### WHAT THIS TASK INVOLVES
Using the passage on active and passive investment, answer these questions.
(a) According to Wild, how many ETFs trading in the US charge fees of more than 2%?
(b) In what year did actively managed ETFs first come to market?
(c) How often does the SEC require investment portfolios to be reported?

Wild also noted that investors need to be aware of the different levels of fees for ETFs, saying that there are 103 ETFs trading in the US which charge fees of more than 2%. Although they are passive investments, he advised that they need monitoring and that portfolios need to be rebalanced every year to 18 months.

In response to a question from the floor about actively managed ETFs, Wild said he was "sceptical of asset management" and that investors have to "apply more due diligence with active products".

Actively managed ETFs first came to market in 2008 and have been slow to make their mark but they follow a trend towards a merger between active and passive investments. Christopher Carosa, chief contributing editor of Fiduciary News in Monroe County, New York spoke about this market move to find a solution between the two strategies.

Rather than seeing an index-linked investment as passive, Carosa reminded those in the room that indexes themselves are to some extent actively managed, someone chooses what goes into the index and it is rebalanced on a regular basis. "We should get rid of the idea of passive investment. We should see the index as an actively managed portfolio," he said.

Despite the now popular belief that passive investments perform better because they have less costs involved, Carosa said that even in the so-called ‘Lost Decade' of 2000-2010, eight out of 12 mutual funds made money and he said that "throughout the 2000s the index fund market doubled, but with all the losses we might have lead them [investors] off a cliff".

Carosa continued to talk about returns generated by actively managed funds over the past 34 years, saying that half the time active strategies beat passive strategies, including fees.

This was contested from the floor by Wild who said that surely the average actively managed fund will perform averagely but with added fees, which a passive fund does not have. Carosa's response was that the statistics from Morning Star and Lipper suggest that show that actively managed funds have beaten passive funds 50% of the time.

But instead of looking at a rigid split between the two, he concluded that the meaning of the word ‘index' needs to be redefined. "An index of active managers may seem impossible but people said that about the S&P 500 40 years ago so some day we will see one."

Speaking on the conference sidelines after the presentation, Carosa continued the idea of a convergence between the two investment strategies. "With passive investments you know what you are getting, with active you know there is some chance you will do better than average. I think you should look at a way to do both. If people can find a way to flip between both they will have a major product," he said.

Dynamic indexes are a first step toward that, he said that before the end of the decade he expects to see actively managed indexes. The problem would be how to achieve that with a transparent index. "If you are required to expose your strategy then anyone will be able to construct the portfolio."

Carosa explained that the Securities and Exchange Commission (SEC) requires quarterly reporting of investment portfolios but it is delayed on purpose so that people cannot copy the strategy. However, he said that he does not think transparency is that important, "what you are doing with transparency is analysing the underlying, that is the only advantage... I don't think it matters. In an actively managed fund we buy a person. With an index fund you want it to track the index."

The debate about active versus passive continued in the conference sidelines. Seddick Meziani, professor of finance and economics and Montclair University in New Jersey and chairman of the conference, said that the preference for an active or passive fund should depend on the underlying market which an investor wants access to. With a developed market there is so much information about the market that it is hard to outperform the market, he said. With an emerging market, there is "not enough information so someone can outperform there because of the inefficiency".

### EXERCISE DATA

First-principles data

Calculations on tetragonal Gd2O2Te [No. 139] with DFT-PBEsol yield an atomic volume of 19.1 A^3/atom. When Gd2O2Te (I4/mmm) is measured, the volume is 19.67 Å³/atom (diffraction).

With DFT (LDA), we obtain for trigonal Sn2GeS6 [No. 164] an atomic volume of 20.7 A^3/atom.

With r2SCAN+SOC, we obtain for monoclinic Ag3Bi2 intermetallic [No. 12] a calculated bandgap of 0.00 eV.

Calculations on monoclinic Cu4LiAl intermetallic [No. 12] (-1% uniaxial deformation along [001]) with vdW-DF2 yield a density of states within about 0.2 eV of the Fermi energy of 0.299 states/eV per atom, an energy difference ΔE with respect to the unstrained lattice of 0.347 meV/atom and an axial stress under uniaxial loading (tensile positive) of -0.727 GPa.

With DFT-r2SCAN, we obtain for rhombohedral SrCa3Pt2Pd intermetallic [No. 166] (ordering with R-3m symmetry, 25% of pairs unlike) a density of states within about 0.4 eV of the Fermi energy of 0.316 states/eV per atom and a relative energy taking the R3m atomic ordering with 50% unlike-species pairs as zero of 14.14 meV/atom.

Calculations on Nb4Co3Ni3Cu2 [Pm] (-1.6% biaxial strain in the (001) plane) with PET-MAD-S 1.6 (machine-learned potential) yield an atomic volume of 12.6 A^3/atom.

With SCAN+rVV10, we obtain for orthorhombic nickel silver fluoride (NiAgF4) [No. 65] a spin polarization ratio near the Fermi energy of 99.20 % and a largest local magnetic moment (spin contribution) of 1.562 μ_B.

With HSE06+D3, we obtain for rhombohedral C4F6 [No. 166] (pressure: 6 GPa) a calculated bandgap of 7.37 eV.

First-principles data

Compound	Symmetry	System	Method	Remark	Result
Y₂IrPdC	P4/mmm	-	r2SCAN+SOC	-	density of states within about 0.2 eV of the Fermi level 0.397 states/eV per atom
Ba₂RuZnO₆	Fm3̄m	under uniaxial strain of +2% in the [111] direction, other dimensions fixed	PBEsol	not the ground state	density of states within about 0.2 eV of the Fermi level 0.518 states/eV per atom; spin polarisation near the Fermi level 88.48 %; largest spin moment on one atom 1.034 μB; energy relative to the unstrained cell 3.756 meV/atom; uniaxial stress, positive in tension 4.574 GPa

---

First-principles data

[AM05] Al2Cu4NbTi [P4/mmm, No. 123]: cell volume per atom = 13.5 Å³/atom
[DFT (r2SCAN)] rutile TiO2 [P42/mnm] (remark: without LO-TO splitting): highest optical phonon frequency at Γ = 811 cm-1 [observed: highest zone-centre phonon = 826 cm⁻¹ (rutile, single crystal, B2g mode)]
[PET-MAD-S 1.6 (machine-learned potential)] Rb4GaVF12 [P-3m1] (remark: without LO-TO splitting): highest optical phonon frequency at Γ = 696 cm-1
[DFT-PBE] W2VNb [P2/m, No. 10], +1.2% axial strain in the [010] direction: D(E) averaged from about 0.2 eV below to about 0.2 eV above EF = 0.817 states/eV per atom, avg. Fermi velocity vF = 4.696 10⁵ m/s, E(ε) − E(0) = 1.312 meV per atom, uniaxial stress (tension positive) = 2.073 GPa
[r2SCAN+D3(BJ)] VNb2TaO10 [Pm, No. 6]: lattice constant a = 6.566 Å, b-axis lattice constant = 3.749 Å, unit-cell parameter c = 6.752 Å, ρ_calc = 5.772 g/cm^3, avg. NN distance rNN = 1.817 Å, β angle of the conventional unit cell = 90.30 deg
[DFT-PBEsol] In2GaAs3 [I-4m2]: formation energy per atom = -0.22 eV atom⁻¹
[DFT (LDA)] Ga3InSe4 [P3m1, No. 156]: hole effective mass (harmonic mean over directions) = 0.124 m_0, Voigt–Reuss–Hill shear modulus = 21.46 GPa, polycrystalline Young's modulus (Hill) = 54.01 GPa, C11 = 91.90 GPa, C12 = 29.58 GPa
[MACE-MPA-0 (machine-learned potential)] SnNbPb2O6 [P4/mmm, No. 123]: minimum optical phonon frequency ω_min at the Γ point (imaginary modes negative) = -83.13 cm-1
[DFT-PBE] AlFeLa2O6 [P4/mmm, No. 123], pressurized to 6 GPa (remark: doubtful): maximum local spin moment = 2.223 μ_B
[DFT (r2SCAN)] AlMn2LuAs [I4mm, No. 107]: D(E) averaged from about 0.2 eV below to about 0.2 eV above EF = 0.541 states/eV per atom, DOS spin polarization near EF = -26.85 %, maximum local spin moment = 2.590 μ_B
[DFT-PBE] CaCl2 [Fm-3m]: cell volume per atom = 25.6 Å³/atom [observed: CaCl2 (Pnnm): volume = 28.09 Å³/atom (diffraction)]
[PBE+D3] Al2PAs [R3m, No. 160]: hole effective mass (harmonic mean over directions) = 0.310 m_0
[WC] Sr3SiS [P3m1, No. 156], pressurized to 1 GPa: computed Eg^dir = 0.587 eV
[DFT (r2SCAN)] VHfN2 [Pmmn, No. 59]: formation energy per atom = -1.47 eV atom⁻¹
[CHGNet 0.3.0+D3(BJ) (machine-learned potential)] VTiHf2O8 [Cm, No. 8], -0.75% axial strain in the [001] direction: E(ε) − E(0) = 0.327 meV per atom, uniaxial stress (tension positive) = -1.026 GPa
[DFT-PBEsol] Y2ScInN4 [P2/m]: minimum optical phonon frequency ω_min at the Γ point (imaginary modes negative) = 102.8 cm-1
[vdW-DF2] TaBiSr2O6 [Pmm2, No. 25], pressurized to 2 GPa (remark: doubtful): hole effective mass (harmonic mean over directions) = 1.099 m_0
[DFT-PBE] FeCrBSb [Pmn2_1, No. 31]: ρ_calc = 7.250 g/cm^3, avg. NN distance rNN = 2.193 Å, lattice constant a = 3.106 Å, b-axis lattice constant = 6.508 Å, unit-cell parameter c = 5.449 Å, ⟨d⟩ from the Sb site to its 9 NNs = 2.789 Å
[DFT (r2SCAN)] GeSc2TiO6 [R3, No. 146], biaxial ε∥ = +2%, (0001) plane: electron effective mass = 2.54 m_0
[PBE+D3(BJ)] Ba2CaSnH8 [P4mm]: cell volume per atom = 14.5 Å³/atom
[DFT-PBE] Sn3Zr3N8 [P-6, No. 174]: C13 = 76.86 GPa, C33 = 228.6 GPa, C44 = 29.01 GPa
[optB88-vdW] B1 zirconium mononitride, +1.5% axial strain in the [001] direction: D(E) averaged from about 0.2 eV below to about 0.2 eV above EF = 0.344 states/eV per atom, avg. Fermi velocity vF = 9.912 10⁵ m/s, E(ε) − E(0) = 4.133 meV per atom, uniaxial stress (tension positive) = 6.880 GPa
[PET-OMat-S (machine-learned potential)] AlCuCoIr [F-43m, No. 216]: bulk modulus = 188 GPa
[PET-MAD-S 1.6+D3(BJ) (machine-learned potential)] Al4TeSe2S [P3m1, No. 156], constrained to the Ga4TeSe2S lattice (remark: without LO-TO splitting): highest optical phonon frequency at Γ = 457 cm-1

==

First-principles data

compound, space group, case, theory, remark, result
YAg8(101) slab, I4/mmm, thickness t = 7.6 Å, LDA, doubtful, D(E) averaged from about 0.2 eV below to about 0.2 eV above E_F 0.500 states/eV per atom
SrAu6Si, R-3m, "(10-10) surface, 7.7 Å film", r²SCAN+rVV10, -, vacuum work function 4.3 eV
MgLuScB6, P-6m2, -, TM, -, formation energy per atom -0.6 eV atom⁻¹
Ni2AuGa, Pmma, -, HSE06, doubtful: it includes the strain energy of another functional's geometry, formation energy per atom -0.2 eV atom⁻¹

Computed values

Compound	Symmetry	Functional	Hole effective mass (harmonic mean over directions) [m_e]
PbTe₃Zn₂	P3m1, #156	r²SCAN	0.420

### EXERCISE SOLUTION
(a) 103
(b) 2008
(c) Quarterly